Major John Carter, aiding in the liberation of the Dachau death-camp, discovers among the unspeakable horrors that he and the other Allied forces find something so unusual, so startling, that he has no clear sense of how it fits into the realities of war: a barrack, unusually well-constructed, unusually well-heated, with beds and pillows and mattresses and blankets…and a cowering group of young, attractive, well-nourished, long-haired women.
His confusion does not last long. One of them, an Irish woman little more than a girl, tells Carter that she and the others, as well as scores more during the past four years, have all been kidnapped from their homes in lands with Nordic ancestries, for the sole purpose of becoming virgin sacrifices at the Temple of Odin.

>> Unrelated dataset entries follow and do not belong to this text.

According to PBEsol, N$_4$Sc$_2$Zr$_3$ [P$\bar{3}$m1, #164] has a reflectance at 589 nm of 43.81 %, a refractive index at 589 nm of 1.627, an extinction coefficient at 589 nm of 2.164, a refractive index at 193 nm of 2.190 and an extinction coefficient at 193 nm of 1.710.

According to r2SCAN, IrMg$_3$O$_6$ [R$\bar{3}$, #148] (-1% isotropic strain within the (0001) plane) has a reflectance at 589 nm of 30.94 %, a refractive index at 589 nm of 1.692, an extinction coefficient at 589 nm of 1.598, a refractive index at 193 nm of 2.136 and an extinction coefficient at 193 nm of 1.285.

At the rev-vdW-DF2 level, HNiS$_2$ [Pmn2$_1$, #31] shows a reflectance at 589 nm of 45.33 %, a refractive index at 589 nm of 2.467, an extinction coefficient at 589 nm of 2.456, a refractive index at 193 nm of 1.602 and an extinction coefficient at 193 nm of 0.918.

According to evGW0@r²SCAN, S$_2$SeSn$_5$Te$_2$ [I4mm, #107] has a reflectance at 589 nm of 56.69 %, a refractive index at 589 nm of 4.129, an extinction coefficient at 589 nm of 3.439, a refractive index at 193 nm of 1.142 and an extinction coefficient at 193 nm of 1.972.

At the PBEsol level, TaRu [P4/mmm] shows a reflectance at 589 nm of 52.52 %, a refractive index at 589 nm of 4.234, an extinction coefficient at 589 nm of 2.877 and a refractive index at 193 nm of 1.335.

According to r2SCAN, Ag$_2$AuPdSi$_6$ [P2, #3] has a reflectance at 589 nm of 61.81 %, a refractive index at 589 nm of 3.543, an extinction coefficient at 589 nm of 4.059, a refractive index at 193 nm of 1.086 and an extinction coefficient at 193 nm of 2.213.

At the r2SCAN level, OTi$_2$Zr$_2$ [P4/mmm, #123] shows a reflectance at 589 nm of 59.26 %, a refractive index at 589 nm of 3.258, an extinction coefficient at 589 nm of 3.722, a refractive index at 193 nm of 1.007 and an extinction coefficient at 193 nm of 1.846.

At the PBEsol level, HfRhIn5 [P4/mmm] (at 1 GPa) shows a reflectance at 589 nm of 54.80 %, a refractive index at 589 nm of 3.218, an extinction coefficient at 589 nm of 3.269, a refractive index at 193 nm of 0.862 and an extinction coefficient at 193 nm of 2.477.

In the lab, unstrained GeSe (Pnma) shows a refractive index of 4.25 (at 589 nm). At the mBEEF level, GeSe [Pmma, #51] (same cell size and shape as GeS) shows a reflectance at 589 nm of 22.02 %, a refractive index at 589 nm of 2.743, an extinction coefficient at 589 nm of 0.247, a refractive index at 193 nm of 1.952 and an extinction coefficient at 193 nm of 2.257.

According to r2SCAN, Au9ZnGa2 [P4/mmm] has a reflectance at 589 nm of 68.16 %, a refractive index at 589 nm of 1.395, an extinction coefficient at 589 nm of 3.434, a refractive index at 193 nm of 1.522 and an extinction coefficient at 193 nm of 1.682.

According to PBEsol, CrB-type BNb [Cmcm, #63] (+3% isotropic strain within the (010) plane) has a reflectance at 589 nm of 52.26 %, a refractive index at 589 nm of 3.214, an extinction coefficient at 589 nm of 3.028, a refractive index at 193 nm of 1.867 and an extinction coefficient at 193 nm of 2.453.

At the rev-vdW-DF2 level, MoPbO2 [P3m1] shows a reflectance at 589 nm of 60.77 %, a refractive index at 589 nm of 1.385, an extinction coefficient at 589 nm of 2.904, a refractive index at 193 nm of 2.341 and an extinction coefficient at 193 nm of 1.277.

At the HSE06+BSE level, O$_3$PbSn [P4/mbm, #127] shows a reflectance at 589 nm of 19.17 % and a refractive index at 589 nm of 2.558.

According to PBEsol, Pd5PbAs [P4/mmm] has a reflectance at 589 nm of 62.53 %, a refractive index at 589 nm of 2.801, an extinction coefficient at 589 nm of 3.931, a refractive index at 193 nm of 1.621 and an extinction coefficient at 193 nm of 1.781.

Experiment gives CSi (moissanite, P63mc) a refractive index of 2.69 (single crystal). At the HSE06+BSE level, CSi [P3m1, #156] shows a reflectance at 589 nm of 21.59 % and a refractive index at 589 nm of 2.736.

According to PBEsol, LaO$_6$OsRa$_2$ [Fm$\bar{3}$m, #225] (+1% isotropic strain within the (001) plane) has a reflectance at 589 nm of 20.05 %, a refractive index at 589 nm of 2.621, an extinction coefficient at 589 nm of 0.045, a refractive index at 193 nm of 2.716 and an extinction coefficient at 193 nm of 1.602.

At almost the same time, in a secluded chalet not far distant, SS Colonel Hans von Krohn puts the finishing touches on a plan to rescue the Third Reich from incipient disaster. He, his two faithful bodyguards, and one of the would-be sacrificial victims escape the ruins of German-occupied Bavaria and head north, first toward Norway, and finally toward the Arctic regions themselves, in search of the something that nearly everyone else believes exists only in myths and legends—Yggdrasil, the World-Tree, growing in the center of Valhalla, where Odin still rules. Thus begins what the book cover identifies as a “Retro Science Fiction Novel” but that might with equal precision be called a “Scientific Romance” à la Edgar Rice Burroughs. To point readers toward Burroughsian echoes is not to provide spoilers, however; Swedin clearly does not intend for readers to get very far in the action-adventure, science-fantasy that is Seeking Valhalla without noticing the links. The main character, John Carter, is named in the first sentence.

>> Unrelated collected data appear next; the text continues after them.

Compound; Space group; System; Functional; Remark; Result; observed
(11-20)-oriented Al2Cu surface; P-3m1; d_slab = 7.1 Å; r2SCAN; -; computed VBM–CBM gap 0.00 eV; bulk Al2Cu (Al2Cu type, I4/mcm): band gap = 0 eV (a metal, no gap)
SnGe2O6; C2; -; PBE; -; electron band mass 0.42 m_e; -
SrAu5; P6/mmm; Cs incorporated on the Sr sublattice, Cs doping level: 25%; TPSS; -; N(E) within ~0.4 eV of E_F 0.350 states/eV per atom; -
PdNiGe2; Pmn21; -; PBE; doubtful: it includes the strain energy of another functional's geometry; E_form -0.27 eV per atom; -
alpha-TiNBr; Pmmn; sheet, 2 layers; HSE06; -; computed VBM–CBM gap 1.55 eV; -
Cu2ZnSnSSe3; P1; -; PBEsol; -; mean atomic volume 21.8 Å^3/atom; -
(0001)-oriented 4H-Ge surface; P63/mmc; 13.3 Å slab, dangling bonds saturated with H; PBE; -; ionization potential (IP) 4.40 eV; -
ZrSiO4; C2; -; PBEsol; -; mean atomic volume 23.4 Å^3/atom; ZrSiO4 (I41/amd): volume = 10.99 Å³/atom (diffraction)
(110)-oriented LaPtGe surface; I41md; d_slab = 4.5 Å; PBEsol; -; computed VBM–CBM gap 0.00 eV; bulk LaPtGe (I41md): band gap = 0 eV (a metal, no gap)
K5RbS6; Amm2; neutral S vacancy defect (site 1 of 2), 36-atom supercell, referenced to the pure elements; r2SCAN; doubtful: it includes the strain energy of another functional's geometry; defect formation energy 1.21 eV; -
(010)-oriented ordered Sn0.5Ge0.5Te surface; Cm; d_slab = 6.4 Å; PBEsol; -; ionization potential (IP) 4.54 eV; -
NiCu2; Fm-3m; Al substituting for Ni, 1 in 8; PBEsol; -; computed highest occupied to lowest unoccupied eigenvalue gap 0.000 eV; -
MnPSe3; -; 2D sheet; HSEsol; not the ground state; largest atomic spin magnetic moment 4.482 μB; -
Mn2ZnTe3; P-3m1; -; PBEsol; -; "N(E) within ~0.4 eV of E_F 0.575 states/eV per atom; spin polarisation in the vicinity of the Fermi level -12.37 %; largest atomic spin magnetic moment 3.781 μB"; -
ordered W0.75Mo0.25S2; P-6m2; Sb incorporated on the S sublattice (site 2 of 4), sublattice concentration 1/24; r2SCAN+D3(BJ); -; "length of lattice vector a 3.175 Å; lattice parameter c 25.12 Å; mean distance between the dopant and its 3 nearest neighbours 2.770 Å; change in cell volume per atom 1.819 %"; -
(110)-oriented Nb surface; -; d_slab = 4.7 Å; PBE; -; "average nearest-neighbour interatomic distance 2.699 Å; height difference between the highest and lowest nuclei in the film 2.135 Å; minimum interatomic distance 2.699 Å"; -
Ga7As3PSb3; P1; Si substituting for Ga (site 4 of 7), 1 in 14; PBE; doubtful; ΔE_sub 0.86 eV; -
(11-20)-oriented YAlO3 surface; R-3c; d_slab = 7.9 Å; optB88-vdW; doubtful: it includes the strain energy of another functional's geometry; surface formation energy 1.67 J/m^2; -
(010)-oriented IrPtO4 surface; Cmmm; d_slab = 6.5 Å; PBE; -; surface formation energy 1.23 J/m^2; -
ordered Sn0.125Si0.375Ge0.5; P3m1; neutral Ge vacancy defect (site 4 of 4), 32-atom supercell, referenced to the pure elements; PBEsol; doubtful: it includes the strain energy of another functional's geometry; defect formation energy 3.03 eV; -
ZnGeBr6; R3; 2D sheet, N = 2 layers; HSE06@PBE; -; E_vac − E_CBM 5.32 eV; -
BiSb3Te6; Pm; -; PBE+D3(BJ); -; mean atomic volume 32.0 Å^3/atom; -
BeO; P42/mnm; neutral Be vacancy, 32-atom cell; RPBE+D3; -; "net magnetic moment of the simulation cell (spin only) 2 μB; largest atomic spin magnetic moment 0.340 μB"; -
GeSSe; P3m1; sheet, 1 layer; PET-OMat-S+D3(BJ) (machine-learned potential); -; E_form -0.16 eV per atom; -
ordered WS1.5Se0.5; -; neutral Se on the S site (site 2 of 3) in a sheet, periodic cell with 36 atoms; HSE06@PBE; -; "computed largest energy gap near the Fermi level 2.431 eV; computed highest occupied to lowest unoccupied eigenvalue gap 2.431 eV"; -
KHgAs; P63/mmc; Sn incorporated on the As sublattice, Sn doping level: 25%; PBEsol; -; computed highest occupied to lowest unoccupied eigenvalue gap 0.000 eV; -
(100)-oriented Ga3SbS4 surface; I4/mmm; d_slab = 5.4 Å; PBEsol; -; E_vac − E_F 4.02 eV; -
(11-20)-oriented CaCdAsBr surface; P-6m2; d_slab = 9.6 Å; PBE+D3(BJ); -; E_vac − E_CBM 2.98 eV; -
HfS2; P63mc; 2D sheet, N = 4 layers; PBE+D3(BJ); -; cleaving energy 0.39 J/m^2; -
ordered Zr0.25Ti0.75N; Pm-3m; Hf incorporated on the Zr sublattice, sublattice concentration 1/4; r2SCAN; -; N(E) within ~0.4 eV of E_F 0.418 states/eV per atom; -
Mn3Zn2Al; P4/mmm; -; PBE; -; net magnetic moment μ 1.40 Bohr magnetons per atom; -
NaCoF4; Cmmm; (010) surface, 3.6 Å film; PBEsol+U; -; net magnetic moment μ 0.67 Bohr magnetons per atom; -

That by itself does not necessarily specify an allusion, but when, only a few pages later, the major’s sergeant is identified as one “Carson Napier”; a greenhorn soldier who dies during a firefight against the SS is known only as “Clayton” (one assumes that his first name might just be “John”); and a mysterious Colonel, who almost immediately commandeers Carter and Napier to follow him on an equally mysterious trek northward, calls himself “Edgar B. Rice”—well, to claim that the names are merely coincidental stretches credibility.
Once all of Swedin’s characters are in place—Nazi and Allied, including a cameo-like reference to an American anthropologist named “Jones”—we are ready for a roller-coaster ride of an adventure that stretches from Germany to the North Pole; that mingles Swedin’s background in military history with his knowledge of myth, legend, religion, and ancient literatures into a believable whole; and that recreates the atmosphere, the landscapes, and the texture of the Nordic sagas.
Seeking Valhalla is crisply and clearly written, chapters shifting point-of-view characters freely but without any confusion. Visual imagery plays a large part in the narrative, as does sideways references to books and films; Lost Horizon (novel, 1933; film, 1937) plays a significant role in preparing us—and the characters—for what is to come. And the conclusion is handled adroitly, managing to combine a dirigible cruising over the Arctic wastes, Adam and Eve and the Fruit of the Tree of Life, Odin and the World-Ash, and Valkyries sweeping from the skies.
In all, Seeking Valhalla is exciting, interesting and informative, fun, and a creditable homage to Burroughs and his generation of fantasists.